Brown, Daniel wrote:
> I just ran Dennis's test databases through the test application and
> we're getting similar results:
>       1k Pages (17.4 MB) used 18102 KB High 20416 KB
>       4k Pages (12.2 MB) used 18102 KB, High 26416 KB (not sure why
> the high is higher?)
> My test database however with the same test application produces the
> following:
>       1k Pages (7.46 MB) used 22735 KB, High 25138 KB.
> 

Its good to see you are getting the same results as me using my 
databases. That rules out your build of sqlite and the build tolls. It 
does look like your issue has to do with your data.

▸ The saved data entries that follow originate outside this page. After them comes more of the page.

Relaxed structures: Co3Zn

Films of Co3Zn with (110) faces were cut to different thicknesses. Each has the bulk's composition, and bare surfaces. Indices refer to the conventional cell of the ordered crystal (P4/mmm). On the cubic axes of the simpler crystal in which Co and Zn aren't told apart, (110) is of the type {100}. The in-plane lattice was held at the bulk's, and all atoms relaxed.

Co3Zn (P4/mmm), spin-polarized, relaxed in SOGGA (VASP):
{"group": "P4/mmm", "cell": {"a": 2.512, "c": 6.879}, "sites": [["Co", "1a", 0, 0, 0], ["Co", "2h", 0.5, 0.5, 0.2362], ["Zn", "1b", 0, 0, 0.5]]}

The (110) surface of Co3Zn (P4/mmm), 3.6 Å film, spin-polarized, relaxed in r2SCAN (our DFT code):
8
Lattice="7.0814 0 0 0 3.595 0 0 0 14.782" pbc="T T F"
Zn 3.541 1.797 6.32
Co 1.746 0 6.573
Co 5.336 0 6.573
Co 0 1.797 6.614
Co 0 0 8.168
Co 1.746 1.797 8.209
Co 5.336 1.797 8.209
Zn 3.541 0 8.462

The (110) surface of Co3Zn (P4/mmm), 3.6 Å film, spin-polarized, relaxed in PBEsol (our DFT code):
8
Lattice="6.9055 0 0 0 3.564 0 0 0 14.782" pbc="T T F"
Zn 3.453 1.782 6.298
Co 1.723 0 6.639
Co 5.183 0 6.639
Co 0 1.782 6.629
Co 1.723 1.782 8.143
Co 5.183 1.782 8.143
Co 0 0 8.153
Zn 3.453 0 8.484

The (110) surface of Co3Zn (P4/mmm), 3.6 Å film, spin-polarized, relaxed in SOGGA (VASP):
8
Lattice="6.8787 0 0 0 3.553 0 0 0 14.782" pbc="T T F"
Zn 3.439 1.777 6.311
Co 1.708 0 6.633
Co 5.171 0 6.633
Co 0 1.777 6.627
Co 1.708 1.777 8.149
Co 5.171 1.777 8.149
Co 0 0 8.155
Zn 3.439 0 8.471

The (110) surface of Co3Zn (P4/mmm), 5.3 Å film, spin-polarized, relaxed in r2SCAN (our DFT code):
12
Lattice="7.0814 0 0 0 3.595 0 0 0 16.564" pbc="T T F"
Zn 3.541 1.797 6.316
Co 1.73 0 6.561
Co 5.352 0 6.561
Co 0 1.797 6.594
Co 0 0 8.282
Zn 3.541 0 8.282
Co 1.722 1.797 8.282
Co 5.359 1.797 8.282
Co 1.73 0 10.003
Co 5.352 0 10.003
Co 0 1.797 9.97
Zn 3.541 1.797 10.248

The (110) surface of Co3Zn (P4/mmm), 5.3 Å film, spin-polarized, relaxed in PBEsol (our DFT code):
12
Lattice="6.9055 0 0 0 3.564 0 0 0 16.564" pbc="T T F"
Zn 3.453 1.782 6.323
Co 1.616 0 6.547
Co 5.289 0 6.547
Co 0 1.782 6.635
Co 0 0 8.282
Zn 3.453 0 8.282
Co 1.674 1.782 8.282
Co 5.231 1.782 8.282
Co 0 1.782 9.929
Co 1.616 0 10.017
Co 5.289 0 10.017
Zn 3.453 1.782 10.241

The (110) surface of Co3Zn (P4/mmm), 5.3 Å film, spin-polarized, relaxed in SOGGA (VASP):
12
Lattice="6.8787 0 0 0 3.553 0 0 0 16.564" pbc="T T F"
Zn 3.439 1.777 6.337
Co 1.605 0 6.547
Co 5.273 0 6.547
Co 0 1.777 6.639
Co 0 0 8.282
Zn 3.439 0 8.282
Co 1.666 1.777 8.282
Co 5.212 1.777 8.282
Co 0 1.777 9.925
Co 1.605 0 10.017
Co 5.273 0 10.017
Zn 3.439 1.777 10.227

The (110) surface of Co3Zn (P4/mmm), 7.1 Å film, spin-polarized, relaxed in r2SCAN (our DFT code):
16
Lattice="7.0814 0 0 0 3.595 0 0 0 18.346" pbc="T T F"
Zn 3.541 1.797 6.298
Co 1.707 0 6.544
Co 5.374 0 6.544
Co 0 1.797 6.618
Zn 3.541 0 8.245
Co 0 0 8.297
Co 1.707 1.797 8.28
Co 5.374 1.797 8.28
Co 0 1.797 10.049
Co 1.707 0 10.066
Co 5.374 0 10.066
Zn 3.541 1.797 10.101
Co 0 0 11.728
Co 1.707 1.797 11.802
Co 5.374 1.797 11.802
Zn 3.541 0 12.048

The (110) surface of Co3Zn (P4/mmm), 7.1 Å film, spin-polarized, relaxed in PBEsol (our DFT code):
16
Lattice="6.9055 0 0 0 3.564 0 0 0 18.346" pbc="T T F"
Zn 3.453 1.782 6.312
Co 1.593 0 6.561
Co 5.312 0 6.561
Co 0 1.782 6.667
Zn 3.453 0 8.239
Co 0 0 8.324
Co 1.677 1.782 8.268
Co 5.228 1.782 8.268
Co 0 1.782 10.022
Co 1.677 0 10.078
Co 5.228 0 10.078
Zn 3.453 1.782 10.107
Co 0 0 11.679
Co 1.593 1.782 11.785
Co 5.312 1.782 11.785
Zn 3.453 0 12.034

The (110) surface of Co3Zn (P4/mmm), 7.1 Å film, spin-polarized, relaxed in SOGGA (VASP):
16
Lattice="6.8787 0 0 0 3.553 0 0 0 18.346" pbc="T T F"
Zn 3.439 1.777 6.325
Co 1.583 0 6.564
Co 5.296 0 6.564
Co 0 1.777 6.673
Zn 3.439 0 8.242
Co 0 0 8.327
Co 1.669 1.777 8.271
Co 5.21 1.777 8.271
Co 0 1.777 10.019
Co 1.669 0 10.075
Co 5.21 0 10.075
Zn 3.439 1.777 10.104
Co 0 0 11.673
Co 1.583 1.777 11.782
Co 5.296 1.777 11.782
Zn 3.439 0 12.02

The (110) surface of Co3Zn (P4/mmm), 8.9 Å film, spin-polarized, relaxed in r2SCAN (our DFT code):
20
Lattice="7.0814 0 0 0 3.595 0 0 0 20.128" pbc="T T F"
Zn 3.541 1.797 6.286
Co 1.702 0 6.535
Co 5.379 0 6.535
Co 0 1.797 6.614
Zn 3.541 0 8.224
Co 0 0 8.31
Co 1.706 1.797 8.283
Co 5.375 1.797 8.283
Co 1.693 0 10.064
Co 5.389 0 10.064
Co 0 1.797 10.064
Zn 3.541 1.797 10.064
Co 0 0 11.818
Co 1.706 1.797 11.845
Co 5.375 1.797 11.845
Zn 3.541 0 11.904
Co 0 1.797 13.513
Co 1.702 0 13.593
Co 5.379 0 13.593
Zn 3.541 1.797 13.842

The (110) surface of Co3Zn (P4/mmm), 8.9 Å film, spin-polarized, relaxed in PBEsol (our DFT code):
20
Lattice="6.9055 0 0 0 3.564 0 0 0 20.128" pbc="T T F"
Zn 3.453 1.782 6.31
Co 1.586 0 6.557
Co 5.32 0 6.557
Co 0 1.782 6.659
Zn 3.453 0 8.222
Co 0 0 8.341
Co 1.663 1.782 8.269
Co 5.242 1.782 8.269
Co 1.67 0 10.064
Co 5.235 0 10.064
Co 0 1.782 10.064
Zn 3.453 1.782 10.064
Co 0 0 11.787
Zn 3.453 0 11.906
Co 1.663 1.782 11.859
Co 5.242 1.782 11.859
Co 0 1.782 13.469
Co 1.586 0 13.571
Co 5.32 0 13.571
Zn 3.453 1.782 13.818

The (110) surface of Co3Zn (P4/mmm), 8.9 Å film, spin-polarized, relaxed in SOGGA (VASP):
20
Lattice="6.8787 0 0 0 3.553 0 0 0 20.128" pbc="T T F"
Zn 3.439 1.777 6.325
Co 1.576 0 6.564
Co 5.303 0 6.564
Co 0 1.777 6.67
Zn 3.439 0 8.227
Co 0 0 8.347
Co 1.655 1.777 8.276
Co 5.223 1.777 8.276
Co 1.661 0 10.064
Co 5.217 0 10.064
Co 0 1.777 10.064
Zn 3.439 1.777 10.064
Co 0 0 11.781
Zn 3.439 0 11.901
Co 1.655 1.777 11.851
Co 5.223 1.777 11.851
Co 0 1.777 13.458
Co 1.576 0 13.564
Co 5.303 0 13.564
Zn 3.439 1.777 13.803

O 12.591 -7.805 -0.81
O 7.186 -7.711 -0.783
O 12.383 -2.923 -0.796
O 9.816 -2.18 -0.751
O 4.622 -7.145 -0.719
O 7.183 -2.871 -0.731
O 4.517 -2.17 -0.738
O 9.888 -7.176 -0.588
Hf 13.349 -6.108 -0.003
Hf 7.998 -5.914 -0.028
Hf 10.674 -3.867 -0.021
Hf 5.424 -3.818 -0.004

A periodic cell (AuHf32O64, charge +3), relaxed in HSE06:
97
Lattice="10.4923 0 0 5.2462 -10.0601 0 5.2462 0 -10.1175" pbc="T T T"
Hf 10.551 -8.881 -10.079
Hf 16.346 -8.765 -10.06
Hf 13.324 -1.209 -10.099
Hf 7.975 -1.376 -10.008
Au 13.71 -8.713 -9.866
O 14.853 -10.003 -9.004
O 11.917 -5.176 -8.857
O 17.167 -5.212 -8.859
O 9.302 -4.807 -8.852
O 19.848 -9.894 -8.797
O 14.529 -4.868 -8.848
O 12.116 -0.089 -8.823
O 6.691 -0.238 -8.741
O 13.732 -7.335 -8.426
O 8.605 -7.194 -8.352
O 6.007 -2.853 -8.355
O 11.246 -2.81 -8.353
O 11.173 -7.882 -8.286
O 8.613 -2.206 -8.274
O 13.867 -2.208 -8.317
O 16.523 -7.849 -8.246
Hf 10.305 -6.188 -7.576
Hf 15.612 -6.177 -7.58
Hf 7.704 -3.883 -7.558
Hf 12.942 -3.835 -7.555
Hf 5.083 -1.222 -7.559
Hf 18.295 -8.849 -7.48
Hf 10.374 -1.215 -7.519
Hf 12.726 -8.876 -7.303
O 14.27 -9.908 -6.384
O 6.454 -5.239 -6.331
O 11.708 -5.228 -6.325
O 9.081 -4.854 -6.312
O 14.34 -4.853 -6.344
O 11.687 -0.169 -6.323
O 9.062 -9.911 -6.245
O 6.364 -0.176 -6.218
O 14.935 -7.251 -5.899
O 9.731 -7.242 -5.816
O 7.137 -2.862 -5.79
O 12.368 -2.859 -5.799
O 4.503 -2.213 -5.785
O 9.772 -2.178 -5.768
O 7.137 -7.895 -5.707
O 12.308 -7.867 -5.639
Hf 15.857 -8.885 -5.102
Hf 5.402 -3.863 -5.064
Hf 8.039 -6.204 -5.027
Hf 13.288 -6.162 -5.044
Hf 10.639 -3.872 -5.04
Hf 8.016 -1.2 -5.033
Hf 13.268 -1.223 -5.035
Hf 10.556 -8.884 -4.931
O 14.5 -9.862 -3.82
O 6.63 -5.213 -3.804
O 11.875 -5.231 -3.805
O 9.253 -4.846 -3.791
O 14.498 -4.834 -3.818
O 6.627 -0.208 -3.767
O 11.841 -0.226 -3.825
O 9.221 -9.893 -3.709
O 5.914 -7.874 -3.298
O 8.596 -7.224 -3.251
O 13.84 -7.191 -3.287
O 11.194 -2.859 -3.255
O 5.945 -2.846 -3.268
O 3.334 -2.184 -3.251
O 8.575 -2.149 -3.251
O 11.183 -7.916 -3.165
Hf 7.588 -8.904 -2.678
Hf 12.982 -8.904 -2.59
Hf 12.934 -3.874 -2.57
Hf 7.692 -3.828 -2.578
Hf 5.068 -6.182 -2.546
Hf 10.35 -6.199 -2.517
Hf 5.084 -1.215 -2.497
Hf 10.318 -1.166 -2.515
O 8.827 -9.905 -1.252
O 6.494 -5.176 -1.291
O 11.756 -5.212 -1.277
O 3.883 -4.793 -1.289
O 9.127 -4.739 -1.296
O 1.114 -0.062 -1.255
O 14.288 -9.866 -1.248
O 6.456 -0.173 -1.249
O 12.601 -7.82 -0.784
O 7.169 -7.706 -0.791
O 12.39 -2.891 -0.77
O 7.166 -2.844 -0.751
O 4.618 -7.153 -0.73
O 9.932 -7.08 -0.657
O 4.508 -2.163 -0.723
O 9.83 -2.149 -0.703
Hf 8.041 -5.929 -0.054
Hf 13.359 -6.107 -0.005
Hf 10.68 -3.865 -0.009
Hf 5.432 -3.819 -0.013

> So it looks my issue could be data related if my test database going
> through the same app is coming out so large, Dennis's database is
> expanding to about 101.6% of its original size but mine is expanding to
> 297.6% of its original size.  This begs the question is the 3rd party
> tool (SQLite Analyzer) I'm using to import from an excel file causing
> this expansion with bad data type choices?  And is there any other way
> to import table structure and contents from xls (or csv) to sqlite?
> 

You could write one yourself in Python using the csv reader and the 
pysqlite modules to read CSV files saved from excel and save the data 
into an sqlite database. I doubt that will change your data much though.

Can you publish the schema of your database, and some typical data? It 
may be a case of storing integers as text or something similar that is 
causing the unexpectedly large expansion.